Security Studies Program Seminar
The Origins of Humanitarian Intervention
Gary Bass
Princeton University
December 2, 2009
- This project begins with an anomaly. In the 2000 Presidential Election, both Bush and Gore argued intervention in Rwanda would have been a mistake. Yet in the 2008 election – when barriers to supporting intervention were high due to the Iraq experience – both candidates supported of humanitarian intervention.
- It thus appears the notion of humanitarian intervention has survived the G.W. Bush Administration. How do we explain the pervasiveness of this interest?
- The answer has three parts:
- First, humanitarian intervention has a deeper historical basis than simply constituting a byproduct of the 1990s.
- Second, the free press has taken a significant role pushing for intervention, generating strong support in liberal societies for the mission.
- Finally, there is an evolution in terms of how the great powers and international community manage the practice that has strong implications for international relations theory and current practice.
- Humanitarian military intervention (HMI) is the use of military force to protect foreigners from harm. This excludes self-interest and imperial expansion – even cloaked in the language of humanitarian motivations – from the litany of cases.
- Using this definition, humanitarian military interventions have a long history going back at least 170 years to the British intervention in support of the Greeks against the Ottoman Empire in the 1820s.
- Significantly, the notion that there are “true” cases of humanitarian intervention is a direct challenge to certain schools of Realist and Marxist thought.
- Yet why do states pursue “true” humanitarian intervention?
- The first explanation has to do with the distinction between liberal and illiberal regimes. Liberal regimes face normative and popular pressure to excise illiberal behaviors from the system even if the effort goes against the state’s strategic interests. Illiberal regimes do not face these pressures.
- Yet the liberal vs. illiberal distinction is a necessary but insufficient cause. An additional element comes from the presence of a free press and, equally important, the prevalence of reporting agents in areas where atrocities occur.
- Combined, the presence of a free press with extensive reportage of a conflict area within a liberal society raises the likely pro-HMI pressure groups will gain influence as the masses are mobilized in support of HMI.
- Yet even liberal states will not intervene unless the intervention is low-cost. States are not expected to intervene when the intervention breeds the hostility of other great powers. One needs a power advantage for the intervention to go forward.
- Where are we likely to see evidence for or against intervention along these lines? What would make a good test of the theory?

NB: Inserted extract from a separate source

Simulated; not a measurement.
{"formula": "La8GeSe3S4", "space_group": "R-3m", "property": "surface energy and work function", "of": {"face": "(1 0 -1 1)", "terminations": ["4 La, with GeSeS2 at 1.71 Å beneath it as cut", "Se2S2, with 4 La at 1.76 Å beneath it as cut"]}, "method": {"name": "r²SCAN+rVV10 on a slab", "program": "dft", "known_error": "In our r²SCAN tests, work functions were 0.2 eV too low on average and up to 0.7 (37 faces of 16 crystals), and five elements' mean surface energies within 21% of measurement; compounds' are untested."}, "notes": ["The surface stress is rough: in our test on one face of a metal, it went from 0.8 to 1.9 N/m with the mesh and the thickness.", "The cut breaks 9.6 La–S (2.94 to 3.00 Å) and 9.6 La–Se (3.06 to 3.07 Å) bonds per nm², for the two new faces together.", "The slab's two sides differ, so its energy and stress are their means, and any pair of numbers is in the order of the terminations.", "The slab is bare and stoichiometric. A learned potential (PET-OMat) chose its cut and starting positions, from which r²SCAN+rVV10 relaxed it, with its middle held. A reconstruction may have been missed, and no other thickness was tried."], "structure": {"cell": {"a": 8.49, "c": 20.772}, "sites": [["La", "6c", 0, 0, 0.2447], ["La", "18h", 0.1638, 0.8362, 0.0866], ["Ge", "3a", 0, 0, 0], ["Se", "9e", 0.5, 0, 0], ["S", "3b", 0, 0, 0.5], ["S", "9d", 0.5, 0, 0.5]], "relaxed_in": "r²SCAN+rVV10", "starting_structure": "a calculated one from the Alexandria database", "slab": {"atoms": 32, "thickness_A": 13.9, "surface_cell": {"a": 8.48, "b": 8.48, "gamma": 119.9}}}, "values": {"mean_surface_energy_J_per_m2": 1.47, "work_function_eV": [3.36, 5.56], "mean_tensile_surface_stress_averaged_over_directions_N_per_m": -0.4, "outer_atoms_move_out_from_slab_middle_A": [{"La": -0.11}, {"Se": 0.0, "S": {"least": -0.3, "greatest": -0.18}}]}, "ground_state": {"method": "r²SCAN+rVV10", "program": "dft", "energy_above_hull_meV_per_atom": 12, "magnetic_order": "none"}, "notes_on_the_results": {"notes": ["Another cut of this face gives 1.33 J/m², as the mean of its two sides."]}, "run_times": {"this_property": ["The learned potential PET-OMat, first guess at the structure, which DFT may not use (16 atoms): 10 s on 4 vCPUs (AMD EPYC).", "The learned potential PET-OMat, screening and relaxations of candidate slabs, 3 runs (at most 112 atoms): from 26 s (1 face) to 2.2 min (12 faces) on 16 vCPUs, summing to 3.2 min.", "r²SCAN+rVV10 relaxation in a fixed cell, 5 runs (32 atoms, 25 k-points, cell with vacuum): from 68 s (5 steps) to 2.8 min (6 steps) on 16 vCPUs (Intel Xeon), summing to 9.5 min.", "r²SCAN+rVV10 single point, 8 runs: from 32 s (16 atoms, 490 k-points) to 2.2 min (16 atoms, 539 k-points) on 16 vCPUs, summing to 11 min.", "Together these used 6.4 vCPU-hours.", "These runs were for 5 cuts of its faces together."]}}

- The first step is to select a period where liberalism is expected to a weak force in international politics – this ensures we are not biasing the sample in favor of the theory.
- The second is to look at a period where the balance of power is evenly distributed, ensuring HMI is not a case of the strong doing as they want sans consequence.

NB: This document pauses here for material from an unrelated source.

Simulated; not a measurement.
{"formula": "HfPt6In", "space_group": "P4/mmm", "property": "plasma frequency and Fermi velocity", "method": {"name": "r²SCAN", "program": "The DFT code and BoltzTraP2 26.3.1", "known_error": "In our tests on 28 metals, its plasma frequencies missed the measured ones by 13% in the median and were mostly too high, most of all in the magnets Fe and FeSn, at 1.7 and 2.6 times the measured."}, "notes": ["BoltzTraP2 interpolated the bands from 369 irreducible k-points. The sums over the Fermi surface are at 300 K, without spin–orbit coupling. The plasma frequency is Drude's, unscreened. All electrons are taken to have one mean free path λ, which isn't calculated. Correlations that make electrons heavier are left out."], "values": {"plasma_frequency_eV": 3.52, "rms_fermi_velocity_1e5_m_per_s": 3.89, "resistivity_times_mean_free_path_1e-16_ohm_m2": 17.4, "lowest_plasma_frequency_eV": 3.38, "highest_plasma_frequency_eV": 3.59, "resistivity_times_mean_free_path_along_best_axis_1e-16_ohm_m2": 17.1, "resistivity_times_mean_free_path_along_worst_axis_1e-16_ohm_m2": 18.0}, "structure": {"cell": {"a": 4.011, "c": 8.017}, "sites": [["Hf", "1a", 0, 0, 0], ["Pt", "1c", 0.5, 0.5, 0], ["Pt", "1d", 0.5, 0.5, 0.5], ["Pt", "4i", 0, 0.5, 0.2446], ["In", "1b", 0, 0, 0.5]], "relaxed_in": "r²SCAN", "starting_structure": "a calculated one from the Alexandria database"}, "ground_state": {"method": "r²SCAN", "program": "dft", "energy_above_hull_meV_per_atom": 0, "magnetic_order": "none"}, "notes_on_the_results": {"notes": ["The plasma frequency is 3.59 eV in the ab plane and 3.38 along c, with a root mean square of 3.52.", "The resistivity times λ is 17.1 × 10⁻¹⁶ Ω m² in the ab plane and 18.0 along c, with a harmonic mean of 17.4."]}, "run_times": {"this_property": ["r²SCAN single point with band energies, 2 runs (8 atoms, 384 k-points): 11 s (bands at 65 k-points) and 16 s (bands at 160 k-points) on 4 vCPUs (AMD EPYC).", "r²SCAN single point with band energies, 3 runs (8 atoms, 384 k-points): from 18 s (bands at 369 k-points) to 23 s (bands at 320 k-points) on 16 vCPUs, summing to 60 s.", "BoltzTraP2, band interpolation and Boltzmann transport, 3 runs (8 atoms, 8 bands): from 5 s (65 irreducible k-points) to 8 s (369 irreducible k-points) on 4 vCPUs (Intel Xeon), summing to 19 s.", "Together these used 19 vCPU-minutes."]}}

- The third is to evaluate government decision-making processes, where talk is less cheap and motives are more readily revealed.
- The Nineteenth Century is thus an optimal choice as it is considered the heyday of realism, the system is multipolar, and sufficient time has passed that we can obtain access to the archives.

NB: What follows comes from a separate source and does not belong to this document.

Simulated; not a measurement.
{"formula": "V7O13", "space_group": "P-1", "property": "band gap", "method": {"name": "HSE06, without phonons or spin–orbit coupling", "program": "dft", "known_error": "In our tests on seven magnetic oxides of Ti or V, HSE06's gap was 0.9 to 2.2 eV wider than the measured one."}, "notes": ["The least direct gap is taken within one spin.", "HSE06's band edges were sought on its k-mesh, at points where the ground state's bands lie at or near their edges, and where its own levels pointed to a narrower gap. So a place that symmetry doesn't fix is usually taken from those bands, and is only rough.", "HSE06 can hold up moments and open a false gap in a compound that is really a metal, as many with one d electron or a mixed valence are.", "Coordinates of k are in the reciprocal axes of the conventional cell.", "The remaining notes are on the crystal's structure and ground state.", "r²SCAN+U can choose the wrong magnetic order, or give one to a crystal that really has none."], "caution": "The crystal's structure or ground state is in some doubt; see the notes after the results.", "structure": {"cell": {"a": 5.462, "b": 6.952, "c": 11.218, "alpha": 83.02, "beta": 90.12, "gamma": 72.36}, "sites": [["V", "1a", 0, 0, 0], ["V", "1c", 0, 0.5, 0], ["V", "2i", 0.2071, 0.2818, 0.5603], ["V", "2i", 0.2165, 0.7816, 0.5532], ["V", "2i", 0.2012, 0.995, 0.2946], ["V", "2i", 0.1966, 0.4869, 0.2854], ["V", "2i", 0.4102, 0.2532, 0.8591], ["V", "2i", 0.3901, 0.7603, 0.8522], ["O", "2i", 0.0319, 0.4237, 0.8309], ["O", "2i", 0.0531, 0.5674, 0.5925], ["O", "2i", 0.1134, 0.7319, 0.9478], ["O", "2i", 0.1258, 0.7365, 0.3779], ["O", "2i", 0.1599, 0.8551, 0.7085], ["O", "2i", 0.1942, 0.0546, 0.4749], ["O", "2i", 0.2384, 0.9084, 0.1371], ["O", "2i", 0.2858, 0.0312, 0.8968], ["O", "2i", 0.3257, 0.2153, 0.2507], ["O", "2i", 0.3641, 0.33, 0.0141], ["O", "2i", 0.4213, 0.1881, 0.6794], ["O", "2i", 0.4574, 0.3376, 0.4449], ["O", "2i", 0.5074, 0.4871, 0.7959]], "relaxed_in": "r²SCAN+U (U = 1 eV on V)", "starting_structure": "a calculated one from the Materials Project"}, "values": {"band_gap_eV": 0.25, "gap_type": "indirect", "valence_top_at": "near k = (0.3, 0.4, 0.5)", "conduction_bottom_at": "near k = (0.2, 0, 0.2)", "least_direct_gap_eV": 0.48, "least_direct_gap_at": "near k = (0.26, 0.29, 0.51)", "sizes_of_the_largest_moments_within_atomic_spheres_μB": {"V": 1.43, "O": 0.1}}, "ground_state": {"method": "r²SCAN+U", "program": "dft", "energy_above_hull_meV_per_atom": 4, "band_gap_eV": 0.0, "magnetic_order": "ferromagnetic"}, "notes_on_the_results": {"notes": ["Both edges belong to the majority spin.", "The remaining notes are on the crystal's structure and ground state.", "The crystal comes out as a metal with its U, which suits insulators: a U favours moments, and an order of charges or orbitals that would open a gap can be missed."]}, "run_times": {"this_property": ["HSE06 single point with band energies, 5 runs (40 atoms, 40 k-points, spin-polarised): from 46 min to 2.8 h (both of those: bands at 7 k-points) on 32 vCPUs, summing to 11 h.", "PBEsol+U single point (40 atoms, 8 k-points, spin-polarised): 1.8 min on 16 vCPUs (AMD EPYC).", "PBEsol+U single point (40 atoms, 8 k-points, spin-polarised): 49 s on 4 vCPUs (AMD EPYC).", "PBEsol+U search for the lowest filling of the orbitals (40 atoms, 8 k-points, spin-polarised, light settings): 12 min on 4 vCPUs (AMD EPYC).", "Together these used 345 vCPU-hours."]}}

- In fact, the theory plays out nicely in the case of the British intervention in support of the Greeks against the Ottomans in the 1820s.
- This is a solid test because the British interest is in strengthening the Ottomans against the Russians, rather than taking steps to weaken the Ottomans and providing a window for Russian expansionism in Europe. Any deviation from this expectation suggests a realist explanation is lacking.
- For a period of time, we do in fact find the British pursuing their strategic interest as Foreign Minister Castlereagh defends the British alliance with the Ottoman Empire. Intervention pressures are resisted.
- Unfortunately, the Ottomans then purportedly massacre 25,000 Greeks. This leads to a public outcry perpetuated by reports of the massacre in the British press.
- Castlereagh is vilified (ultimately committing suicide) and a large portion of the British public is mobilized to pressure the Government to act.
- The public outcry is ultimately such that the British Navy is sent (along with a French squadron) to destroy the Ottoman fleet in Navarino Bay (1827).
- The negative effects of humanitarian behavior must be recognized, however. Powerful states, even acting on humanitarian grounds, are likely to scare others. Public statements are not likely to assuage concerns.
- The realist response to this problem is to argue “don’t do it.” There are, however, clearly normative and path dependent barriers to this prescription. Instead, we should consider intervening only when we can make our purely humanitarian motives credible, that is, using credible commitments to signal benign intentions.
- The great power concert system of the nineteenth century, where humanitarian intervention is allowed only with the sanction of all great powers, provides a way forward. Here, if there was no unanimity in favor of intervention, then it did not occur.
- Application of a similar system today would likely reduce the number and spate of interventions, but may assuage the concerns of other states that HMI is a pretext for humanitarian expansion.